This means that application creators have the following constraints:
Applications which require singleton behavior can either choose to implement application-layer leader election, or use convergent data structures to make sure that all overlapping changes will always commute.
Data corruption can - and will - eventually happen and applications need to be able to recover from this. Typically this means checkpointing data writes to limit the blast radius of any potential corruption (more appropriate for batch-style processes), engineering teams should properly evaluate the possibility for corruption and recovery in their particular use case.
The authors of Nelson fully appreciate that these constraints require more engineering work. However, by applying these constraints it means Nelson can provide a guarantee around several critical behaviors, and set the right expectation from the start about application lifecycle. Moreover, these constraints represent best practice from a distributed systems perspective, and acknowledge the reality of discrete, interactive systems.
What Nelson Is Not
Nelson is not a monolithic solution that solves all problems. Nelson follows the classic Unix philosphy: it is highly composable with other tools, which allows the system to be non-prescriptive, whilst still itself delivering value.

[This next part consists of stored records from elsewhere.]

Simulation summary

Crystal  System  Method  C–C separation in the transition state of the bond undergoing scission [Å]  TS imaginary mode frequency with a frozen slab (absolute value) [1/cm]  Transition-state net Bader charge of the adsorbate [e]  ZPVE correction to the forward barrier height [eV]
reaction CCO* → CO* + C* on Ir(111) precovered with 3.9 CO per nm²  1.03 nm² cell  rev-vdW-DF2  1.86  440  -0.48  -0.06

C11H13BrN2O2S2 (P-1)
functional: r²SCAN+rVV10
electron effective mass m*: 3.80 m_0

Zr6AlSn (P-6m2)
functional: r²SCAN
bulk modulus B_0: 104 GPa

AlGa8Sc2 (P4/mmm)
functional: r²SCAN
optical dielectric constant (real part, 633 nm): -16
ε″(633 nm): 37

Sb2Si2Ti5 (Cmce)
functional: r²SCAN
DOS at the Fermi level: 0.63 per eV per atom

Rh8PdPt2 (C2/m)
functional: r²SCAN
E_f: 0.01 eV/atom

Ir3Mn2Ni3 (Pmmm)
functional: r²SCAN
mean atoms-in-molecules (AIM) charge on Mn: 0.89 e
mean atoms-in-molecules (AIM) charge on Ni: 0.05 e
mean atoms-in-molecules (AIM) charge on Ir: -0.65 e

Be2Cl8K2Sr (R-3m)
functional: r²SCAN
Be–Cl nearest-neighbor distance: 1.99 Å
K–Cl nearest-neighbor distance: 2.97 Å
Sr–Cl nearest-neighbor distance: 3.07 Å

N2SU2 (P-3m1)
functional: r²SCAN
C_abs/V of a small sphere in water (400–700 nm): 11 μm²/μm³
C_abs/V of a small sphere in water (700–1350 nm): 7.6 μm²/μm³

La6Mg23Te (Fm-3m)
functional: r²SCAN
C_abs/V of a small sphere in water (400–700 nm): 20 μm²/μm³
C_abs/V of a small sphere in water (700–1350 nm): 3.9 μm²/μm³

MnPd6Ag (P4/mmm)
functional: r²SCAN
ρλ product along the least favorable axis: 13.4 ×10⁻¹⁶ Ω m²

InIrSe3 (C2/m)
functional: r²SCAN+rVV10
Bader volume averaged over In sites: 17.8 Å³
Bader volume averaged over Ir sites: 17.4 Å³
Bader volume averaged over Se sites: 27.9 Å³

Ag2Cu9Y (R-3m)
functional: r²SCAN
Y-4d N(E_F) per eV per Y atom: 0.88
Cu-3d N(E_F) per eV per Cu atom: 0.13
Ag-4d N(E_F) per eV per Ag atom: 0.038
Calculated properties

BaAgF$_{5}$ (P$\bar{1}$), (100) surface plane, 8.3-Å-thick slab | vdW-DF2 | electron affinity 6.1 eV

First-principles data

| formula | space group | system | theory | remark | result |
|---|---|---|---|---|---|
| Bi₂ZnCuY₂O₂ | P4̄m2, tetragonal | - | LDA | - | density of electronic states g(E) within roughly 0.2 eV on either side of the Fermi level 0.144 states/eV per atom |
| W₅AlTa₄ | P4/mmm, tetragonal | - | r²SCAN+SOC | - | density of electronic states g(E) within roughly 0.2 eV on either side of the Fermi level 0.659 states/eV per atom |
| GaIn₂La₃ | P3̄m1, trigonal | -1.5% strain applied along the [112̄0] axis | HSE06 | - | density of electronic states g(E) within roughly 0.2 eV on either side of the Fermi level 0.338 states/eV per atom; E(ε) − E(0) 1.457 meV atom⁻¹; uniaxial stress (tension positive) -1.081 GPa |
| hafnium nitride (HfN) | P6₃/mmc, hexagonal | - | SCAN | - | density of electronic states g(E) within roughly 0.2 eV on either side of the Fermi level 0.249 states/eV per atom; mean Fermi velocity ⟨vF⟩ 5.419 10⁵ m/s |
| Ga₄Ti₂Y | I4/mmm, tetragonal | - | LDA | doubtful: the average over energy may be far from the value at the Fermi level itself, and can even change the other way | density of electronic states g(E) within roughly 0.2 eV on either side of the Fermi level 0.810 states/eV per atom |
| InCu₄Sr | F4̄3m, cubic | constrained to the CaCu₄In lattice | rev-vdW-DF2 | - | density of electronic states g(E) within roughly 0.2 eV on either side of the Fermi level 0.443 states/eV per atom |
| GaCoLaCa | F4̄3m, cubic | - | WC | not the ground state | density of electronic states g(E) within roughly 0.2 eV on either side of the Fermi level 0.936 states/eV per atom; mean Fermi velocity ⟨vF⟩ 3.247 10⁵ m/s; spin polarisation in the vicinity of the Fermi level -10.80 %; max. atomic spin moment ms 1.337 μB |
| MgAlIn2 | I-4m2 | - | HSE06 | - | density of electronic states g(E) within roughly 0.2 eV on either side of the Fermi level 0.355 states/eV per atom; mean Fermi velocity ⟨vF⟩ 13.67 10⁵ m/s |
| Al₆NbTi | Cmmm, orthorhombic | - | PBEsol | - | density of electronic states g(E) within roughly 0.2 eV on either side of the Fermi level 0.318 states/eV per atom; Voigt–Reuss–Hill shear modulus 102.5 GPa; E_Hill 240.6 GPa; VRH Poisson's ratio 0.173; polycrystalline longitudinal sound velocity 8.032 km/s; polycrystalline transverse sound velocity 5.051 km/s |
| Al₄Ni₂TaTi | Pmm2, orthorhombic | -3% strain applied along the [001] axis | optPBE-vdW | - | density of electronic states g(E) within roughly 0.2 eV on either side of the Fermi level 0.833 states/eV per atom; E(ε) − E(0) 7.565 meV atom⁻¹; uniaxial stress (tension positive) -4.889 GPa |
| Sn2Pb3Si3 | Cmm2 | +0.5% biaxial strain in the (001) plane | r²SCAN+rVV10 | - | density of electronic states g(E) within roughly 0.2 eV on either side of the Fermi level 0.121 states/eV per atom |
| FeSc | Pm3̄m, cubic | - | r²SCAN+rVV10 | - | density of electronic states g(E) within roughly 0.2 eV on either side of the Fermi level 1.482 states/eV per atom; mean Fermi velocity ⟨vF⟩ 3.021 10⁵ m/s; spin polarisation in the vicinity of the Fermi level -65.47 %; max. atomic spin moment ms 2.624 μB |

Simulation summary

DFT-PBEsol run on hexagonal GaP(11-20), t_film = 9.6 Å finished: E_surf = 0.78 J/m² [expt.: GaP (F-43m): surface energy 2 J/m² (single crystal, (111) face, indentation bend fracture)]
MACE-MPA-0 (machine-learned potential) run on Co [Fm-3m], (001) surface, 6.9 Å film finished: E_surf = 2.61 J/m² [expt.: Co (Fm-3m): mean surface energy 2.282 J/m² (high temperature, near melting point)]
PET-MAD-S 1.6 (machine-learned potential) run on CdZnPF(11-20) [P-6m2], t_film = 4.0 Å finished: E_surf = 0.36 J/m²
DFT-PBE run on YNiAl [P-62m], (10-10) surface, 6.0 Å film finished: E_surf = 1.44 J/m²
DFT-PBE run on ZrAlN2 [P-3m1], (10-10) surface, 5.2 Å film finished: E_surf = 1.61 J/m²
PET-MAD-S 1.6 (machine-learned potential) run on omega-Zr(0001) [P6/mmm], t_film = 8.4 Å finished: E_surf = 2.25 J/m² [expt.: Zr (α (hcp), P63/mmc): mean surface energy 1.9 J/m²]
DFT-r2SCAN run on Cs2O(11-20) [R-3m], t_film = 8.5 Å (remark: doubtful: it includes the strain energy of another functional's geometry) finished: E_surf = 0.19 J/m²
DFT-PBEsol run on RhCo2 [P-3m1], (10-10) surface, 9.0 Å film (remark: doubtful: it includes the strain energy of another functional's geometry) finished: E_surf = 2.90 J/m²
DFT-PBEsol run on CaMn2Ge2(1 0 0) [I4/mmm], t_film = 7.9 Å finished: E_surf = 1.62 J/m²
DFT-PBE run on InGaPSb(11-20) [P3m1], t_film = 6.3 Å (remark: doubtful: it includes the strain energy of another functional's geometry) finished: E_surf = 0.23 J/m²
rev-vdW-DF2 run on AlInO3 [P63/mmc], (10-10) surface, 5.7 Å film (remark: doubtful: it includes the strain energy of another functional's geometry) finished: E_surf = 1.04 J/m²
rigid-ion Morse (force field) run on MgZn3O4(1 0 0) [Imm2], t_film = 5.2 Å finished: E_surf = 1.15 J/m²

There are a few scenarios which were very deliberately ignored:
Nelson does not support ad-hoc deployments: users cannot deploy random, unversioned containers from their desktop; this is a very deliberate design feature.
Nelson works best in a poly-repo environment, where builds focus on small, atomic units. Nelson can work with explicit tagging and releasing for those with a mono-repo style of source control, but it will almost certainly require some proprietary tooling - this will always be out of scope for Nelson and its ecosystem.